Text block:
PCA (HD)

Uses an orthogonal transformation to convert a set of observations of possibly correlated variables into a set of values of uncorrelated variables (principal components).

Information at a Glance

Category Model
Data source type HD
Sends output to other operators Yes
Data processing tool In-memory: MapReduce or Spark, depending on input configuration

Algorithm

PCA (Principal Component Analysis) is an orthogonal linear transformation that transforms data into a new coordinate system such that the greatest variance by any projection of the data comes to lie on the first coordinate (called the first principal component), the second greatest variance on the second coordinate, the third on the third coordinate, continuing until the number of coordinates has been reached or a preset maximum principal component threshold has been reached.

The Alpine PCA operator implements an eigenvalue decomposition of a data covariance matrix Σ (or, correlation matrix R).

  • Each principal component is a linear combination of the original variables.
  • The coefficients (loadings) are the eigenvectors (v1, v2,...vp) of covariance matrix Σ (or, correlation matrix R) with unit length.
  • The eigenvalues (λ1, λ2,...λp) denote the contribution of the principal component associated with it.
  • The principal components are sorted by descending order according to their variance contribution.
  • The user can choose the number of principal components according to the accumulation contribution (∑ij=1λj/∑pK=1λK).

More details are available in Principal Component Analysis, (1986), Joliffe, I.T.

Additional references:

  • Jerome Friedman, Trevor Hastie, Robert Tibshirani (2008), The Elements of Statistical Learning Data Mining, Inference and Prediction Chapter 3: "Linear Methods for Regression"
  • Joliffe, I.T. (1986), Principal Component Analysis, New York, Springer
  • Wu, W., Massart, D.L., and de Jong, S. (1997), "The Kernel PCA Algorithms for Wide Data. Part I: Theory and Algorithms" Chemometrics and Intelligent Laboratory Systems, 36, 165-172.

Input

A data set from the preceding operator.

Configuration

Parameter Description
Notes Any notes or helpful information about this operator's parameter settings. When you enter content in the Notes field, a yellow asterisk is displayed on the operator.
Columns Click Columns to open the dialog box for selecting the available variable columns to transform by the PCA algorithm, in order to create a reduced set of variables.
Center If Yes (the default), the mean value of each variable column is set to 0 before the PCA matrix transformation algorithm is run. In combination with Scale, the following applies.
  • If Yes, and Scale is No, then a Covariance matrix is applied.

What you should do: According to the text on the PCA (HD) operator, what is displayed on the operator when content is entered in the Notes field?

Raw data:
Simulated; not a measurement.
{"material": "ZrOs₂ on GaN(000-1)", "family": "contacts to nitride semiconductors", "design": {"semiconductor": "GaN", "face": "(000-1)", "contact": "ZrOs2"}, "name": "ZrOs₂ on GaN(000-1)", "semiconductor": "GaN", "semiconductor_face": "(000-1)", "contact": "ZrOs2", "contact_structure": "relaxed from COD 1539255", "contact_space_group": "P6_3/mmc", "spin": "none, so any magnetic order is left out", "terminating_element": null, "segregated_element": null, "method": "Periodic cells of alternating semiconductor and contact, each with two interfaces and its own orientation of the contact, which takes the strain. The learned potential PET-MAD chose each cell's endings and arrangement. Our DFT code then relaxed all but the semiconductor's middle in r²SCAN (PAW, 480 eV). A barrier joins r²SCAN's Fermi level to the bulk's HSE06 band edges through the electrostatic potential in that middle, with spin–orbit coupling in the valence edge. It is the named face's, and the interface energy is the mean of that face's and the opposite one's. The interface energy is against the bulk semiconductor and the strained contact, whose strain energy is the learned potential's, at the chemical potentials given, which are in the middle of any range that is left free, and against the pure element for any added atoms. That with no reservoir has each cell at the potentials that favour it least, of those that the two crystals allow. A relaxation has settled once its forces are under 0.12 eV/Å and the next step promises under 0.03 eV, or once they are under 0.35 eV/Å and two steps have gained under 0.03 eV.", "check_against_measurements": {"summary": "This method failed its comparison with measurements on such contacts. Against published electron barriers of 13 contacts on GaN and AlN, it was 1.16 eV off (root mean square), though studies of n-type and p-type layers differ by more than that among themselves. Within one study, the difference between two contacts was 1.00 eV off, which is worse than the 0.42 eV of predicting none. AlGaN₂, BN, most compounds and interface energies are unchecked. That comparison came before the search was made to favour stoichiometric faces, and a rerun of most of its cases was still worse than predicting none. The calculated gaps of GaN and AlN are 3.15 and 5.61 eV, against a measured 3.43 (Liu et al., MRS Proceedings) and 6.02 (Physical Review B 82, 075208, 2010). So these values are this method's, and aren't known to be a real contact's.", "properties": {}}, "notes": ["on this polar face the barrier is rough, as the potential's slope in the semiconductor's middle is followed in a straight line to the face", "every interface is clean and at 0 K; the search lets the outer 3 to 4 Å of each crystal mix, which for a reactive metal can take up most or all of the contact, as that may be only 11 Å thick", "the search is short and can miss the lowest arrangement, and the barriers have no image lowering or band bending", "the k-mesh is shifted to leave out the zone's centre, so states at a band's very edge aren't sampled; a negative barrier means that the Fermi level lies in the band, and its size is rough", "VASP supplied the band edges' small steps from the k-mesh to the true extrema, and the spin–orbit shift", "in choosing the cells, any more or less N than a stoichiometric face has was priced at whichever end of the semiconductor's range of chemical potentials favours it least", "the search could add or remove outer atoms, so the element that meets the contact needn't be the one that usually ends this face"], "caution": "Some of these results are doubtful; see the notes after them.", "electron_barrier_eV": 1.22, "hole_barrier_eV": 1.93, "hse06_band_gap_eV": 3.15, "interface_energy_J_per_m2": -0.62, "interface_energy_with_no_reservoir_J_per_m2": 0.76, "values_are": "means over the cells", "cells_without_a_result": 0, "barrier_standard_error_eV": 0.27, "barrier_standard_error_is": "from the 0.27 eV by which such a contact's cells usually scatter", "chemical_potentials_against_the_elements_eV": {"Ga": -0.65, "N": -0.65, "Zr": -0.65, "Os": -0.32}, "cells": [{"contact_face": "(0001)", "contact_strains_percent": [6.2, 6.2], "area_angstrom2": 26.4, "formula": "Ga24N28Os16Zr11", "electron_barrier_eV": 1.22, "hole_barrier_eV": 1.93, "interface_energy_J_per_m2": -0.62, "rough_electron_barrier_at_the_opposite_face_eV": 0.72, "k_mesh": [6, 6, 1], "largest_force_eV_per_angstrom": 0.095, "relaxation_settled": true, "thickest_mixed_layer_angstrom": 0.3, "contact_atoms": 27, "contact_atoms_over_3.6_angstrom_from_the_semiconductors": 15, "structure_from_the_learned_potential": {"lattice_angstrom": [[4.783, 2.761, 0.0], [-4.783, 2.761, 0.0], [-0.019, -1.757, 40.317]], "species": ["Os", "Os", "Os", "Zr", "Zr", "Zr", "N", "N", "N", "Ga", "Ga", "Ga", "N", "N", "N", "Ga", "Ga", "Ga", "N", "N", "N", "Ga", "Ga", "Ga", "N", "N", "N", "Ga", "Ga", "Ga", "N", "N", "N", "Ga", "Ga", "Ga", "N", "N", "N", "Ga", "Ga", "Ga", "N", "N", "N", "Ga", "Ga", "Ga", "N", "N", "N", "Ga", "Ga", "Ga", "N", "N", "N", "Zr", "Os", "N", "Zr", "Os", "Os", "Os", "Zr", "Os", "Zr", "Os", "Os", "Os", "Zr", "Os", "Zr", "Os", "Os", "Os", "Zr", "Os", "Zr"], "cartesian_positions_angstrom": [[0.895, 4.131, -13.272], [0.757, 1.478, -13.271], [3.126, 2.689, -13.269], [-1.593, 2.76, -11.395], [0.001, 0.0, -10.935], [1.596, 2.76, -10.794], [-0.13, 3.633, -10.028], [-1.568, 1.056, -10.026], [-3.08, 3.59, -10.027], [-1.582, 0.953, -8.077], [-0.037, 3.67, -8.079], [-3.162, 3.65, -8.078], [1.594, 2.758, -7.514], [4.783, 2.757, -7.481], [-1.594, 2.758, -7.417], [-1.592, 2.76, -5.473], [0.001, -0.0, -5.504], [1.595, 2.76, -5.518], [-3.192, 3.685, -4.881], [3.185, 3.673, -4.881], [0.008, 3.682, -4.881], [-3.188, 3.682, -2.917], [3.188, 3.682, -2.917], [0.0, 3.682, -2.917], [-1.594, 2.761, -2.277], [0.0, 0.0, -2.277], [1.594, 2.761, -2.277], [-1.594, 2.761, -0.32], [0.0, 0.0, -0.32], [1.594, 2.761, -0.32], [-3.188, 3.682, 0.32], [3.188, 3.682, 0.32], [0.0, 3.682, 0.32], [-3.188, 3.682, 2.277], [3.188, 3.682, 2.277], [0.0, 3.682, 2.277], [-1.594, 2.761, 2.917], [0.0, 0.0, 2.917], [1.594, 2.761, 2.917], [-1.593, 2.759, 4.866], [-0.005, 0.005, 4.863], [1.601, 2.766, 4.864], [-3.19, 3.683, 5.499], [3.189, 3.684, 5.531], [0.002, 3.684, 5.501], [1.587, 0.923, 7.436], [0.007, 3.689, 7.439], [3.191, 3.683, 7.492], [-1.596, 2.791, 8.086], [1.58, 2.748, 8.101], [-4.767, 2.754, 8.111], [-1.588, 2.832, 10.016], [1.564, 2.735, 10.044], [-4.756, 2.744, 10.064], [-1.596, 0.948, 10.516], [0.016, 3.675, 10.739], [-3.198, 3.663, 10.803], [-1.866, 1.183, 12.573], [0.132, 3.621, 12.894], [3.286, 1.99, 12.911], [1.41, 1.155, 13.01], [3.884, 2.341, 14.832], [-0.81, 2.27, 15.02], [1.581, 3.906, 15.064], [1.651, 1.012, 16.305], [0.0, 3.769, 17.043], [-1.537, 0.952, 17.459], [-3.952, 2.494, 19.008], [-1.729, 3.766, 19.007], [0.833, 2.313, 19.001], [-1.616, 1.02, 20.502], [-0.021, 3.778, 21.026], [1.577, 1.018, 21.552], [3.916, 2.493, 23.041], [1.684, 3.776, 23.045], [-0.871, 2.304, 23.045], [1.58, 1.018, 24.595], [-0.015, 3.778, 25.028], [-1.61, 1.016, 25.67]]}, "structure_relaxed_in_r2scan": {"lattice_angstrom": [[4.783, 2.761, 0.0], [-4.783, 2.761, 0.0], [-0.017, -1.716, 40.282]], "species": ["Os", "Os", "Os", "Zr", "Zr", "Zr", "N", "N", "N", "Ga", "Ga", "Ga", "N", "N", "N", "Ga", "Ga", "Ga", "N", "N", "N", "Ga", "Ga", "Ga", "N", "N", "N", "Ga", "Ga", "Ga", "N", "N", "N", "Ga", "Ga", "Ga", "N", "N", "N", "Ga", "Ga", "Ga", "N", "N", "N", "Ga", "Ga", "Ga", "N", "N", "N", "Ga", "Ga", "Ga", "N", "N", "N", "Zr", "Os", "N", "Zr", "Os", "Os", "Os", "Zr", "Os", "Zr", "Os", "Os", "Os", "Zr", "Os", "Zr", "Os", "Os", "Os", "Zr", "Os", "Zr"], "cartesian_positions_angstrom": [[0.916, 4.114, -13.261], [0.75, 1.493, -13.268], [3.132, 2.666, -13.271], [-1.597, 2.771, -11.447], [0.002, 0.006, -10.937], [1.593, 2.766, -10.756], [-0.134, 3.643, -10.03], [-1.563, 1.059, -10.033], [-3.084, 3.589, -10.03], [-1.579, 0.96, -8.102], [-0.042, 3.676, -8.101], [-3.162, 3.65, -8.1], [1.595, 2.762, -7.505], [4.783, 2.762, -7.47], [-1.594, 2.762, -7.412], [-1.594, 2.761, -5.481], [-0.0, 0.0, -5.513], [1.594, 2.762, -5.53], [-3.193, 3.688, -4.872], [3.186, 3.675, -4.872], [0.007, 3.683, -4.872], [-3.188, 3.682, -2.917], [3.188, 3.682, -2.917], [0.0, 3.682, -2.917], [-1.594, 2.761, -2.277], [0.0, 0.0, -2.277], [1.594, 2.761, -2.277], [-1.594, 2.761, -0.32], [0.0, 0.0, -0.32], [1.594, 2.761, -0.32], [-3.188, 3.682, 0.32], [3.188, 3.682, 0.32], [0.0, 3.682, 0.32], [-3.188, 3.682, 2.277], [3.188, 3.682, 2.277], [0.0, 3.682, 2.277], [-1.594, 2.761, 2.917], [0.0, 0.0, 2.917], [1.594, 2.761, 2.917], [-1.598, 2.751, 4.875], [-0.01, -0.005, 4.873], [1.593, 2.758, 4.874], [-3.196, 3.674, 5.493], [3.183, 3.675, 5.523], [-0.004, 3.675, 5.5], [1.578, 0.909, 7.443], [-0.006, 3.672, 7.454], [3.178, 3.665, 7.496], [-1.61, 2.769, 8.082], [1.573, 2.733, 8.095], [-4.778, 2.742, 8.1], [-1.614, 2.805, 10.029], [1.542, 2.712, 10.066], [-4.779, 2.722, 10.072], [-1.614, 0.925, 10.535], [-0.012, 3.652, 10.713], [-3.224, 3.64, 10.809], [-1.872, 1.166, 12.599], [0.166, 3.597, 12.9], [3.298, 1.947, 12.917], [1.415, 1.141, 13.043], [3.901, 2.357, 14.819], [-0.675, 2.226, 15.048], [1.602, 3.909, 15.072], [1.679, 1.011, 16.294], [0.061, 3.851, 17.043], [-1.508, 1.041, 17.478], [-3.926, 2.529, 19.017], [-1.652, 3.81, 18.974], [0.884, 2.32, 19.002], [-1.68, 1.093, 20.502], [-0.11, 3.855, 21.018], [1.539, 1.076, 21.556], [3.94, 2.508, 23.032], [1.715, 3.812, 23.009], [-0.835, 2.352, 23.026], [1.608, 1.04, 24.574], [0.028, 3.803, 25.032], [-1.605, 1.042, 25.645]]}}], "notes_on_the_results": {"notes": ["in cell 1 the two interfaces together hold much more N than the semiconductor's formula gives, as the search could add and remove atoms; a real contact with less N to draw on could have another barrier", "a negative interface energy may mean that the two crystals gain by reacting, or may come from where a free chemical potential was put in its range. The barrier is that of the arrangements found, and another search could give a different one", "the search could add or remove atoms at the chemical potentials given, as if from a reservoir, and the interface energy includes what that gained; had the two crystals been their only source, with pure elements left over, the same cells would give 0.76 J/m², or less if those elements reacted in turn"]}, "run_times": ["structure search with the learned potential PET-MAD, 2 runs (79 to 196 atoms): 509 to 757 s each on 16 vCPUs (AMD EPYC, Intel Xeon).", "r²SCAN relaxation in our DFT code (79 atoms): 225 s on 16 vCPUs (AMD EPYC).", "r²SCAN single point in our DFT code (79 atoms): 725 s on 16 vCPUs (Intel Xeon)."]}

Task result: A yellow asterisk.